◆ EXERCISE AIM ◆
Within the records below, reproduce without change the lines from the line that has "N 3.634 -10.641 9.484" through the line that has "Zr 0.007 -10.588 0", and only those.

◆ DATA FOR THE TASK ◆
• • • • • • •
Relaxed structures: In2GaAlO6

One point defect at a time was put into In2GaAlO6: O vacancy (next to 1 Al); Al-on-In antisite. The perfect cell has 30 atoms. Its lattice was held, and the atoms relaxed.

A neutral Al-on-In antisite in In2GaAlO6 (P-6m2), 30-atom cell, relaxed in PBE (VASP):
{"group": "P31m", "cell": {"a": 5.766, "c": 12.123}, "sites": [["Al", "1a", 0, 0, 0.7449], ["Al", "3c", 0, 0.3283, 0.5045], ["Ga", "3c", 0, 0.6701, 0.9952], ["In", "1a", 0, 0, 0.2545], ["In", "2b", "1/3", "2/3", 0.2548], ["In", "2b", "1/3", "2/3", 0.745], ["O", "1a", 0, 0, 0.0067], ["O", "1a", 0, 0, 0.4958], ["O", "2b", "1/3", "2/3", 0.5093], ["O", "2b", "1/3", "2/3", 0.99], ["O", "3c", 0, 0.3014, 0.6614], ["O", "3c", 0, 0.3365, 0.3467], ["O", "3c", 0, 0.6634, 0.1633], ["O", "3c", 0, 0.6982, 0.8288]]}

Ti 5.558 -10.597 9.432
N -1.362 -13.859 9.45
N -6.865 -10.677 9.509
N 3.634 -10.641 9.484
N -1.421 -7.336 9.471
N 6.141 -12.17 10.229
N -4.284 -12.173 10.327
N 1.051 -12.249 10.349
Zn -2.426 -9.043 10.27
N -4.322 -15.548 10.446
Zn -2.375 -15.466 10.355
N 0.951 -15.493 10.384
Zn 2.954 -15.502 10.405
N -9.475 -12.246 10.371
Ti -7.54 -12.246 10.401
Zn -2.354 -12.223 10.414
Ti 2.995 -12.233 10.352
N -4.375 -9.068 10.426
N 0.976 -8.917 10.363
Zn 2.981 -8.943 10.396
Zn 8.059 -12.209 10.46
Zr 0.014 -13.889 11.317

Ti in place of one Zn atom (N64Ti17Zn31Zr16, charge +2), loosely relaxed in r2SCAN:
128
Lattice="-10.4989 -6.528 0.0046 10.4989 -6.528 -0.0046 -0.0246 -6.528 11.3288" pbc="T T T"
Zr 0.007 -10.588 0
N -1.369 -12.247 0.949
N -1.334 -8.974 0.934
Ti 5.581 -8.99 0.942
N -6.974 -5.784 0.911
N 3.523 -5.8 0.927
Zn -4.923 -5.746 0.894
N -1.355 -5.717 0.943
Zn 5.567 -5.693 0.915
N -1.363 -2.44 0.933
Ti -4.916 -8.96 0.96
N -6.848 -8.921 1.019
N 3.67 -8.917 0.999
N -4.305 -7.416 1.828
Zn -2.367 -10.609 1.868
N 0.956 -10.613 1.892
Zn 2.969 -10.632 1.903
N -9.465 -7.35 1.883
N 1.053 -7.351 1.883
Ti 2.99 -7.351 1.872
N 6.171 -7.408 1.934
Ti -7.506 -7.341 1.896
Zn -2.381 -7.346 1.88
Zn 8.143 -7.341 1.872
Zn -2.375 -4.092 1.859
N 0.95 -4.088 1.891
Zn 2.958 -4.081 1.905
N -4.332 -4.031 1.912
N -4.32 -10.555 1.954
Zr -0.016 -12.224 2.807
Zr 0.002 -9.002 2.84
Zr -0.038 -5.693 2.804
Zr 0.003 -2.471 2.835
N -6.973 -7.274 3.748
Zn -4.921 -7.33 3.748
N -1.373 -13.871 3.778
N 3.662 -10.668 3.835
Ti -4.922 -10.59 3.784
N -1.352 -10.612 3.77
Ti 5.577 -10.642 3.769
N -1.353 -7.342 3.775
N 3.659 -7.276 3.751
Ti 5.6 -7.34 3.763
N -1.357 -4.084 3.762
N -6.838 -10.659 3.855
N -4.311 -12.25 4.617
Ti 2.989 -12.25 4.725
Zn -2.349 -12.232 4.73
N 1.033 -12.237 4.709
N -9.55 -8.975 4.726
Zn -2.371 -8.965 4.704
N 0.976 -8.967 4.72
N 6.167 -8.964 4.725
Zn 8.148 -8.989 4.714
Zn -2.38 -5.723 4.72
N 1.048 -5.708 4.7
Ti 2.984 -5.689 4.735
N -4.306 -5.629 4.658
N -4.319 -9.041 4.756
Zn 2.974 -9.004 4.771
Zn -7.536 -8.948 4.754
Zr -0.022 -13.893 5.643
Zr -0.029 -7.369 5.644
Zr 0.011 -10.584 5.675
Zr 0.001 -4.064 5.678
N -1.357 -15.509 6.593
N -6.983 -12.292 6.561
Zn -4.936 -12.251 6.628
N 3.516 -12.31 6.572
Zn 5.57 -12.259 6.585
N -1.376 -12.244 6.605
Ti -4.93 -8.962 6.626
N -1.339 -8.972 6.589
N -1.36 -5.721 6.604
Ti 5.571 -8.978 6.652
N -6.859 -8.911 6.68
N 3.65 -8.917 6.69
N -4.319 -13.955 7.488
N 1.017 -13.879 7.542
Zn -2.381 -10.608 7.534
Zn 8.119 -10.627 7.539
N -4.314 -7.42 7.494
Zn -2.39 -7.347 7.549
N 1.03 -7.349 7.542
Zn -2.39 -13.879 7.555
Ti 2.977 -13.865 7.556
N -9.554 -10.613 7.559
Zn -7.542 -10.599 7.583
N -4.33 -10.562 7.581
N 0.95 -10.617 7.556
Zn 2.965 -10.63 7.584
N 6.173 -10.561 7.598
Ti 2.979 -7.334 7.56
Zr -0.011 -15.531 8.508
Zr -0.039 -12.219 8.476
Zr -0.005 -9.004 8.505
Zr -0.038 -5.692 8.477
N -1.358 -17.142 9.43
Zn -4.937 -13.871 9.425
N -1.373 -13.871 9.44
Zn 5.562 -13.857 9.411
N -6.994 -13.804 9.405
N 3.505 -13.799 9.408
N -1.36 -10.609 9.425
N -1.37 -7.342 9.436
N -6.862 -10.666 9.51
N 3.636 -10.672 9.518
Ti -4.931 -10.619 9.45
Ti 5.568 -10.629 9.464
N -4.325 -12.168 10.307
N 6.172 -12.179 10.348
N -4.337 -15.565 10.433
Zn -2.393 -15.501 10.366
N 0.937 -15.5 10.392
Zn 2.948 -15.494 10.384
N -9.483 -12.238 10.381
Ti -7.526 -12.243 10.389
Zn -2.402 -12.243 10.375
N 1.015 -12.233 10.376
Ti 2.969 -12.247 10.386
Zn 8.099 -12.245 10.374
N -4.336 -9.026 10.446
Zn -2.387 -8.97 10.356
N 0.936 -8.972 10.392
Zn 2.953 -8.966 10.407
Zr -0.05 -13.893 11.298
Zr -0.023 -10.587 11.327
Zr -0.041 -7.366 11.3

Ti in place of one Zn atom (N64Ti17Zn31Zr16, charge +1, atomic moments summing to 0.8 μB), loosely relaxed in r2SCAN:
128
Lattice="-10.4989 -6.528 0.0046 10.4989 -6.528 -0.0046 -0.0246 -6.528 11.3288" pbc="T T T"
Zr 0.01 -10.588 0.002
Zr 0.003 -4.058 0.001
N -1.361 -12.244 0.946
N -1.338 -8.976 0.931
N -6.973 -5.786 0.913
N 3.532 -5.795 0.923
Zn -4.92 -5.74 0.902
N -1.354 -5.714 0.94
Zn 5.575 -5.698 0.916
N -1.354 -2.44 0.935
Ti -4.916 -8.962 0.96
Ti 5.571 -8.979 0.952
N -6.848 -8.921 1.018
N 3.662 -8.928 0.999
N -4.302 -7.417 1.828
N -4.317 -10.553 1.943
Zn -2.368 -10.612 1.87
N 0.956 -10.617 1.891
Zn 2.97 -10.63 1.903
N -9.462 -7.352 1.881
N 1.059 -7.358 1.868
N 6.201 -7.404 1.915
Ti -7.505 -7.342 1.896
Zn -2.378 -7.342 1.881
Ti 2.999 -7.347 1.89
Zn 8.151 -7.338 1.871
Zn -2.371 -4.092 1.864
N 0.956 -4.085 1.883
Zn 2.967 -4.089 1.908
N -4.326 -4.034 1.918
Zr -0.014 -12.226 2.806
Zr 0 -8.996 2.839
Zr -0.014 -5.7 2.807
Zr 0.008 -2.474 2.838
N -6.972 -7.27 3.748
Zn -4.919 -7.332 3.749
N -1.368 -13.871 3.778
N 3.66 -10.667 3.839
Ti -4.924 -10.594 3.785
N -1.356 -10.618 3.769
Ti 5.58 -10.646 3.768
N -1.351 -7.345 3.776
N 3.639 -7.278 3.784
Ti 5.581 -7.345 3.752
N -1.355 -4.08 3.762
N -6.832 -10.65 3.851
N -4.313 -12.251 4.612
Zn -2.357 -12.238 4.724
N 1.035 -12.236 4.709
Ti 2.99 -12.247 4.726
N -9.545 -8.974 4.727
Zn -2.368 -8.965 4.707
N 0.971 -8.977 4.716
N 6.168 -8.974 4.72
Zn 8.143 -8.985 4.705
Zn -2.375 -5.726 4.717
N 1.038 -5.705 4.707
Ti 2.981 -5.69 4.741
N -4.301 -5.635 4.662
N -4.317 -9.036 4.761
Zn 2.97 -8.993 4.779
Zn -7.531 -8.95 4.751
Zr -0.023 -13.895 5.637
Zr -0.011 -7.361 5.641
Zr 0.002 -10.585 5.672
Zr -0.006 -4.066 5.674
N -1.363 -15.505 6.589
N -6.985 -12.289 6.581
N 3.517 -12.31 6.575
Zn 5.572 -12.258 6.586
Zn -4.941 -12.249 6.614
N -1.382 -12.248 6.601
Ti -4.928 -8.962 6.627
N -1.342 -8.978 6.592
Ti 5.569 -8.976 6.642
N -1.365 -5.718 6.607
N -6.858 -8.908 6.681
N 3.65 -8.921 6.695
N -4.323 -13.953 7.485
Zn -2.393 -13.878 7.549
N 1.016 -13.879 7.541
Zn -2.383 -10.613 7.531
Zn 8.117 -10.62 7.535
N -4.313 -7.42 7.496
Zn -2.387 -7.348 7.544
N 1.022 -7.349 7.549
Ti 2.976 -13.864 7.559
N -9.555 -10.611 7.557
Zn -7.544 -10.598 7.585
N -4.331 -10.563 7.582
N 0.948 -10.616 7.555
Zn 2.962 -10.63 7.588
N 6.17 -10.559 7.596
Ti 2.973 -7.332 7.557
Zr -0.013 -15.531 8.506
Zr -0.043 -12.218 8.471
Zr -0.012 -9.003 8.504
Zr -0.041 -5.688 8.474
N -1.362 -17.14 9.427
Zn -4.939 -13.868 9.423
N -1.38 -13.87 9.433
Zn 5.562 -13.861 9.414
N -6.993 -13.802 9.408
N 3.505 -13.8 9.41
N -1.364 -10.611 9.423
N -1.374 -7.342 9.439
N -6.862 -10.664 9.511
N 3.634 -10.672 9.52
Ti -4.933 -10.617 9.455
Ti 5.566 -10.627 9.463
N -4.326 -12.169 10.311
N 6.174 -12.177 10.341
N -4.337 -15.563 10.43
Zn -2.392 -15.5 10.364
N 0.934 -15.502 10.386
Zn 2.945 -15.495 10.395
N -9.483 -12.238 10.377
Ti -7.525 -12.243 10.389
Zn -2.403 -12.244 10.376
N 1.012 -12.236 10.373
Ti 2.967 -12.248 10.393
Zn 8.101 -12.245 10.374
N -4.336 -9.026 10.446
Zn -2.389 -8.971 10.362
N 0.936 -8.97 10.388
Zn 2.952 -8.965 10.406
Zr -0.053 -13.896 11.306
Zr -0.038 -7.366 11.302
• • • • • • •
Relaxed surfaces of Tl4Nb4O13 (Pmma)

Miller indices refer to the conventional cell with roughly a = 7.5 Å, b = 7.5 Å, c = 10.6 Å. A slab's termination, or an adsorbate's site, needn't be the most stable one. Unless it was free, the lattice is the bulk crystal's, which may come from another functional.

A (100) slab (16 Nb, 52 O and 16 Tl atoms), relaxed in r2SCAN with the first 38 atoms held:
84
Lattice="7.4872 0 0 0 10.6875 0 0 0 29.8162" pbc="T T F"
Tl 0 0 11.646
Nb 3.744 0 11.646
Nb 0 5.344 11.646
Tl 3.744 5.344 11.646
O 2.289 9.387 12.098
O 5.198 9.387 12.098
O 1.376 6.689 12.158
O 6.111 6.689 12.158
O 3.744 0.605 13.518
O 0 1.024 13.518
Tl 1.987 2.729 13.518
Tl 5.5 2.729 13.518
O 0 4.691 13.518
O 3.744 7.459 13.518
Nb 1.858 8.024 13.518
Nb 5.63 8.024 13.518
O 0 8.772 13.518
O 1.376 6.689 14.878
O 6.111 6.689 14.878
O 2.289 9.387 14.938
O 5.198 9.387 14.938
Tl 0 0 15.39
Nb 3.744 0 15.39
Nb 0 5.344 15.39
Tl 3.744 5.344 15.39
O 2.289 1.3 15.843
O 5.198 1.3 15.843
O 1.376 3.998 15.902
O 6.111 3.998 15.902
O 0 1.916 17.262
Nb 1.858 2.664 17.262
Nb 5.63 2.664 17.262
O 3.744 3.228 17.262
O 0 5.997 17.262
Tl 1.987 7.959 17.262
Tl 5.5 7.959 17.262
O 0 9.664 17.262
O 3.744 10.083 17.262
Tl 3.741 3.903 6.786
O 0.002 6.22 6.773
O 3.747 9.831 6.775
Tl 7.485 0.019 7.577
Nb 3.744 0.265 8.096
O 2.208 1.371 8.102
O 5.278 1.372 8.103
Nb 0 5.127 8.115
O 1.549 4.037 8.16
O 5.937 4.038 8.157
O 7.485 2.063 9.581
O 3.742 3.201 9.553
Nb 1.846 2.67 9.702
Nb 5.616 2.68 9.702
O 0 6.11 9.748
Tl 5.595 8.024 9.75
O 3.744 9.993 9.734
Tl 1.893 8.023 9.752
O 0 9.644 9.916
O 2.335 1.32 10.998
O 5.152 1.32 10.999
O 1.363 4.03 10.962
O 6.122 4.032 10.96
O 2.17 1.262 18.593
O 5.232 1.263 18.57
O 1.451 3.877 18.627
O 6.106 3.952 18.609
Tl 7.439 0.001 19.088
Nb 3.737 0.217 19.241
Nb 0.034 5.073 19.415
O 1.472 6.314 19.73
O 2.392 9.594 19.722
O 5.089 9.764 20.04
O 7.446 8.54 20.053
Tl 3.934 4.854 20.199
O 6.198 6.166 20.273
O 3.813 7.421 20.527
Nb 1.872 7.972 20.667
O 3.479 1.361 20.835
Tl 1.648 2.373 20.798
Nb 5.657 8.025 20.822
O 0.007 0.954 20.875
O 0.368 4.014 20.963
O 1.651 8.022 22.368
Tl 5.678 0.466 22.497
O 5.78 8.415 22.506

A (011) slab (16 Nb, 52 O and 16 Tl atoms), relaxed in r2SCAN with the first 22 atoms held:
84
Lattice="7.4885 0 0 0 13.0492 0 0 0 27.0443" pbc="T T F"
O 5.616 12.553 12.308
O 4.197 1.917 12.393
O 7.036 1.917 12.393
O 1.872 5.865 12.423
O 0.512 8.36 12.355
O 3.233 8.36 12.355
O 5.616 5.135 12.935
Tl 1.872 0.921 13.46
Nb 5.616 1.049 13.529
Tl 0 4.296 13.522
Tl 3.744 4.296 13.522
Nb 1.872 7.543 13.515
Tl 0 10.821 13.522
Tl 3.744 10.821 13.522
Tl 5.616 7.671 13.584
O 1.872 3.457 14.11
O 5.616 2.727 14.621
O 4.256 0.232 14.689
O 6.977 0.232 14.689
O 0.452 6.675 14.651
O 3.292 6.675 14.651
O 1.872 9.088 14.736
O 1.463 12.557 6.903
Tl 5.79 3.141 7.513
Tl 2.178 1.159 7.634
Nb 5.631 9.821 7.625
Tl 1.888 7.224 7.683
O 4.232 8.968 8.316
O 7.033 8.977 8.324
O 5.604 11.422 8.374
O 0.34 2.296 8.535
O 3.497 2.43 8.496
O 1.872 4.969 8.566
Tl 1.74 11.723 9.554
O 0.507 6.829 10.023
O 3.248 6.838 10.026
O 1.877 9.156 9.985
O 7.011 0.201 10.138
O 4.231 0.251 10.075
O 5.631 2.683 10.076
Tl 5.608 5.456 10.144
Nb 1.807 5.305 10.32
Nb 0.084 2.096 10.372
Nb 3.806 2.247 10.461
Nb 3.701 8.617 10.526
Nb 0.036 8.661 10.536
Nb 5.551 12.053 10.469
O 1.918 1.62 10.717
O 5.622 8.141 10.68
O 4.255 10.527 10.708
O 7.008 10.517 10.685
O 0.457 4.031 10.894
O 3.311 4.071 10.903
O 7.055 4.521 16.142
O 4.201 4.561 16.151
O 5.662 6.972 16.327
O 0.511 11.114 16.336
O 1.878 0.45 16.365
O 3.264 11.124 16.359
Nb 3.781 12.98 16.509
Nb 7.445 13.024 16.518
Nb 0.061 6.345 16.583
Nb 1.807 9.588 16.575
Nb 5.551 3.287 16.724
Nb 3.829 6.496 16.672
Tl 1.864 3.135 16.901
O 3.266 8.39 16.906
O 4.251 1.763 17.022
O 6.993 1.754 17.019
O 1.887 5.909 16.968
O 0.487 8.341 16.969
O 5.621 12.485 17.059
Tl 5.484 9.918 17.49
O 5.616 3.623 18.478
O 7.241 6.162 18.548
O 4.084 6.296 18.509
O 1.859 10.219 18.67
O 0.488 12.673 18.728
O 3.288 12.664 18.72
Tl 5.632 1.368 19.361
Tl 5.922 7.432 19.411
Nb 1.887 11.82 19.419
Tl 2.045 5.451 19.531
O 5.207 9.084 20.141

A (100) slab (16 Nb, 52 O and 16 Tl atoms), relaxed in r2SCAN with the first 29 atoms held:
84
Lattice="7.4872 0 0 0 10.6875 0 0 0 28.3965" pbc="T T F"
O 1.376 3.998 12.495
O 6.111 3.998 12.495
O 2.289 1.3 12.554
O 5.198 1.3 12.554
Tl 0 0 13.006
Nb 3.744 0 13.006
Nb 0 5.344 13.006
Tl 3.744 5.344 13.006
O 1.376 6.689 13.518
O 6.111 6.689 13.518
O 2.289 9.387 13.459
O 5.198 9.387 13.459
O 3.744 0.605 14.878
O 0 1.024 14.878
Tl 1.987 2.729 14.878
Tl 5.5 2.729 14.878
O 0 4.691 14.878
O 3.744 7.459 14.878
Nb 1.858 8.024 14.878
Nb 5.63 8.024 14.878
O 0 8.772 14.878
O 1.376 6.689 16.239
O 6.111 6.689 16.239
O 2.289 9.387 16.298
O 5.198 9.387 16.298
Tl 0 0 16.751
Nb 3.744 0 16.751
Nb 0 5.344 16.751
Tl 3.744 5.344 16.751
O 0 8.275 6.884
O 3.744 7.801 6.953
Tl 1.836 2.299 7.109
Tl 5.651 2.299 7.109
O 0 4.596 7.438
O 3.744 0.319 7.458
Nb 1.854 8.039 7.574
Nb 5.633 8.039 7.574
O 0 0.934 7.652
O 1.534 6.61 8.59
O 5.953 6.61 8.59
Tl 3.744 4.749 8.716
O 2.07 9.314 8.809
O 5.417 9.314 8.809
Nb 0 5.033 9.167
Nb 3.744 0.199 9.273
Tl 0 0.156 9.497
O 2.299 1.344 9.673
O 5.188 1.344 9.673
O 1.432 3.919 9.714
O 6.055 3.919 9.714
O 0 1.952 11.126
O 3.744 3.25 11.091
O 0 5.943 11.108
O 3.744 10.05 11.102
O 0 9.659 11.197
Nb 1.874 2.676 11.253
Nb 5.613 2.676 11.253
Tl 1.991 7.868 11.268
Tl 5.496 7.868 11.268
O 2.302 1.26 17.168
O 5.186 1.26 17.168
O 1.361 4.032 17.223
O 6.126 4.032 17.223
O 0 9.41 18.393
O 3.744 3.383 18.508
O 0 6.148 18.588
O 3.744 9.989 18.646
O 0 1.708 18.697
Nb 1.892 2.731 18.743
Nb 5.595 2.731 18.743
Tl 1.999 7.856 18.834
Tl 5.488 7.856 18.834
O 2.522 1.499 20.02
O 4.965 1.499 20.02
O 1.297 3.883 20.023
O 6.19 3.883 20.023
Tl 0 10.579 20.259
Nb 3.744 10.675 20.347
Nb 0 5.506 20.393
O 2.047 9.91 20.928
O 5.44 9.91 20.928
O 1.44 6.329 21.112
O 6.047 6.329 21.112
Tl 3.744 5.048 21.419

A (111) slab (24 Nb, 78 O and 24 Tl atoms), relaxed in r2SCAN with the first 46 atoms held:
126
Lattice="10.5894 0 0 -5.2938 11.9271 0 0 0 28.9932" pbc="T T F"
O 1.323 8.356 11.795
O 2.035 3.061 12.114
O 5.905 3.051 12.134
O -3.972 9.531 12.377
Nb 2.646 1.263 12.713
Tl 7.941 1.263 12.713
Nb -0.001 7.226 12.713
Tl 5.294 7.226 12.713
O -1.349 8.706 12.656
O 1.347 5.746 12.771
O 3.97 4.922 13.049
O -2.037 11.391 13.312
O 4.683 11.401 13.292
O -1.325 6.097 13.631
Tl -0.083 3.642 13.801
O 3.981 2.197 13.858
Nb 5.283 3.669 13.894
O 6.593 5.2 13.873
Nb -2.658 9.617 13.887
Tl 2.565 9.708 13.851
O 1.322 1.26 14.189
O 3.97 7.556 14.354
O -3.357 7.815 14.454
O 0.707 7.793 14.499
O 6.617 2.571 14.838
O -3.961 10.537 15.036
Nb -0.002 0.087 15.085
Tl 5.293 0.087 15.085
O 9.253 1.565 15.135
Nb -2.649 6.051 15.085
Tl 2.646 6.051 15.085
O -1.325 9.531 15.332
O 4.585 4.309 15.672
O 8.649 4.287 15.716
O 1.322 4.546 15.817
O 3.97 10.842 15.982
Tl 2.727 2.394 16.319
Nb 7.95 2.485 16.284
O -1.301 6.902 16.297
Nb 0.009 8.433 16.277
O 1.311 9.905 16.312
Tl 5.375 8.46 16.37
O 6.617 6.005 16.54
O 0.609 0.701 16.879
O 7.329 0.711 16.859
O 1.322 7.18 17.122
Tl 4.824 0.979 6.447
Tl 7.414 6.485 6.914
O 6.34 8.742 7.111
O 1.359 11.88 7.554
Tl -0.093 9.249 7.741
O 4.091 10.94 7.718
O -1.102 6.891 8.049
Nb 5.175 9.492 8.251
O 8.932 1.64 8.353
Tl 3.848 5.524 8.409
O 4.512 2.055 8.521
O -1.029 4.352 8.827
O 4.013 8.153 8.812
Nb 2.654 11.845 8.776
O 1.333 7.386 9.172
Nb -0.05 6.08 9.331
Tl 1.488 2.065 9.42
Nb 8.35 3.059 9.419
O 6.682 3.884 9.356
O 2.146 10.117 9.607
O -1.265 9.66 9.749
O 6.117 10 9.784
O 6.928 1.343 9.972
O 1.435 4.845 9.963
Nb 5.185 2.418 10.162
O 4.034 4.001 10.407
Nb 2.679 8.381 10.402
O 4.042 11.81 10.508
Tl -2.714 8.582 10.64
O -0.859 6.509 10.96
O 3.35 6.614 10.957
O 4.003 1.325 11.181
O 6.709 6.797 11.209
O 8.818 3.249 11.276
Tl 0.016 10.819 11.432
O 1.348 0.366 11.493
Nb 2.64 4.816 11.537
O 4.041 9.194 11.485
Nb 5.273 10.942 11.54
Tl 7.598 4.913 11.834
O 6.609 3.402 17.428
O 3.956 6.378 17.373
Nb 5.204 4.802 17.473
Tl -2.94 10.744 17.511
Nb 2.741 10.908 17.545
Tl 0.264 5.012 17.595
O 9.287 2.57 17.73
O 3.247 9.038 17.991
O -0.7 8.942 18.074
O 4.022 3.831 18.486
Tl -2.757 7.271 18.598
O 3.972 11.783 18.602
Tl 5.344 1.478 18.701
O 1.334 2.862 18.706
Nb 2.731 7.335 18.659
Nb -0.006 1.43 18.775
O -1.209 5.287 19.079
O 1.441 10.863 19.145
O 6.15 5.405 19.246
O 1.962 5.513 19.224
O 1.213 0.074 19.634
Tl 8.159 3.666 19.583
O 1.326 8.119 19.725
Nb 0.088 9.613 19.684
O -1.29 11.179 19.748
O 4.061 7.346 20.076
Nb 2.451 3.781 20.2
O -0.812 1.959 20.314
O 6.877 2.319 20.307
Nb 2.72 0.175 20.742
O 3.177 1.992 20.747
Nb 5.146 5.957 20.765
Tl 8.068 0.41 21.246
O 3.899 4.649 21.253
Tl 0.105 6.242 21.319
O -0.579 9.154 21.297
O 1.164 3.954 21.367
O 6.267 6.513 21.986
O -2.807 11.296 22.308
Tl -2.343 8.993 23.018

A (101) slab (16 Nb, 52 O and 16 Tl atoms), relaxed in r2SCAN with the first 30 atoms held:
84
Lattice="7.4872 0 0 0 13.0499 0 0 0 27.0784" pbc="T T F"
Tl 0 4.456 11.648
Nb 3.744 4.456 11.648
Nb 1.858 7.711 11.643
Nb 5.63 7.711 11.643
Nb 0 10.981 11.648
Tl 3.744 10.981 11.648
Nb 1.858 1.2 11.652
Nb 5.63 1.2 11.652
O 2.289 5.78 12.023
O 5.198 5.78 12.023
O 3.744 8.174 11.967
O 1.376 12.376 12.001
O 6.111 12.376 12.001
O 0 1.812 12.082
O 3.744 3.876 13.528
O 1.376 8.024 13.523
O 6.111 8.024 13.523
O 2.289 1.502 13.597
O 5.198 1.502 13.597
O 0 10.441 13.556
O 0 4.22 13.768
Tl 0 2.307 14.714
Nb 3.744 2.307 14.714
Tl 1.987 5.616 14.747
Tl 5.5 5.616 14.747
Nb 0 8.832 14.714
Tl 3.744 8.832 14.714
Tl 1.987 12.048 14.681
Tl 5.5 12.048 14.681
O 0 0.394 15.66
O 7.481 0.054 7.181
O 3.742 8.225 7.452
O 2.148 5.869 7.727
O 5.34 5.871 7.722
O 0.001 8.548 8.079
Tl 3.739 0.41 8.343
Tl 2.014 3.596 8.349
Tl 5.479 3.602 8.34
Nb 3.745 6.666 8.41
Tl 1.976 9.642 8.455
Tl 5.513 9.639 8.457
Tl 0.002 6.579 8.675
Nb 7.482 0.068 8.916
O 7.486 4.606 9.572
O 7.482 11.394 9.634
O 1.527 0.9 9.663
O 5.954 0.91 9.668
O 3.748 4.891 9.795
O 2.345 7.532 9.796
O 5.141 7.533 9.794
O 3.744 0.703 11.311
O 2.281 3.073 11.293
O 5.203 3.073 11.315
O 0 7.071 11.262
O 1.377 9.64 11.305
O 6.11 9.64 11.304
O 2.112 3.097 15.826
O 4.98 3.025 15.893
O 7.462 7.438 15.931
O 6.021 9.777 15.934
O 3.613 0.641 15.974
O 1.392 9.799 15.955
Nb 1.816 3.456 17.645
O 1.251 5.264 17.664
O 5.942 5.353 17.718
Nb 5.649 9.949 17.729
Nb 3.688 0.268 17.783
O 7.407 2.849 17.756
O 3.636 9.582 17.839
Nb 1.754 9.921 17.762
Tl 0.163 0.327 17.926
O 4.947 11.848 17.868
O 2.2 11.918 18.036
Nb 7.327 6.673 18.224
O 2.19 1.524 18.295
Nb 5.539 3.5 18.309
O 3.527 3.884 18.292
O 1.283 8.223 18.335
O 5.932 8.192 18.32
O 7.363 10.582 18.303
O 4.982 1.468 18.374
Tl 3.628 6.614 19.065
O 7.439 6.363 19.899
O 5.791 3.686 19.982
• • • • • • •
◆ EXERCISE SOLUTION ◆
N 3.634 -10.641 9.484
N -1.421 -7.336 9.471
N 6.141 -12.17 10.229
N -4.284 -12.173 10.327
N 1.051 -12.249 10.349
Zn -2.426 -9.043 10.27
N -4.322 -15.548 10.446
Zn -2.375 -15.466 10.355
N 0.951 -15.493 10.384
Zn 2.954 -15.502 10.405
N -9.475 -12.246 10.371
Ti -7.54 -12.246 10.401
Zn -2.354 -12.223 10.414
Ti 2.995 -12.233 10.352
N -4.375 -9.068 10.426
N 0.976 -8.917 10.363
Zn 2.981 -8.943 10.396
Zn 8.059 -12.209 10.46
Zr 0.014 -13.889 11.317

Ti in place of one Zn atom (N64Ti17Zn31Zr16, charge +2), loosely relaxed in r2SCAN:
128
Lattice="-10.4989 -6.528 0.0046 10.4989 -6.528 -0.0046 -0.0246 -6.528 11.3288" pbc="T T T"
Zr 0.007 -10.588 0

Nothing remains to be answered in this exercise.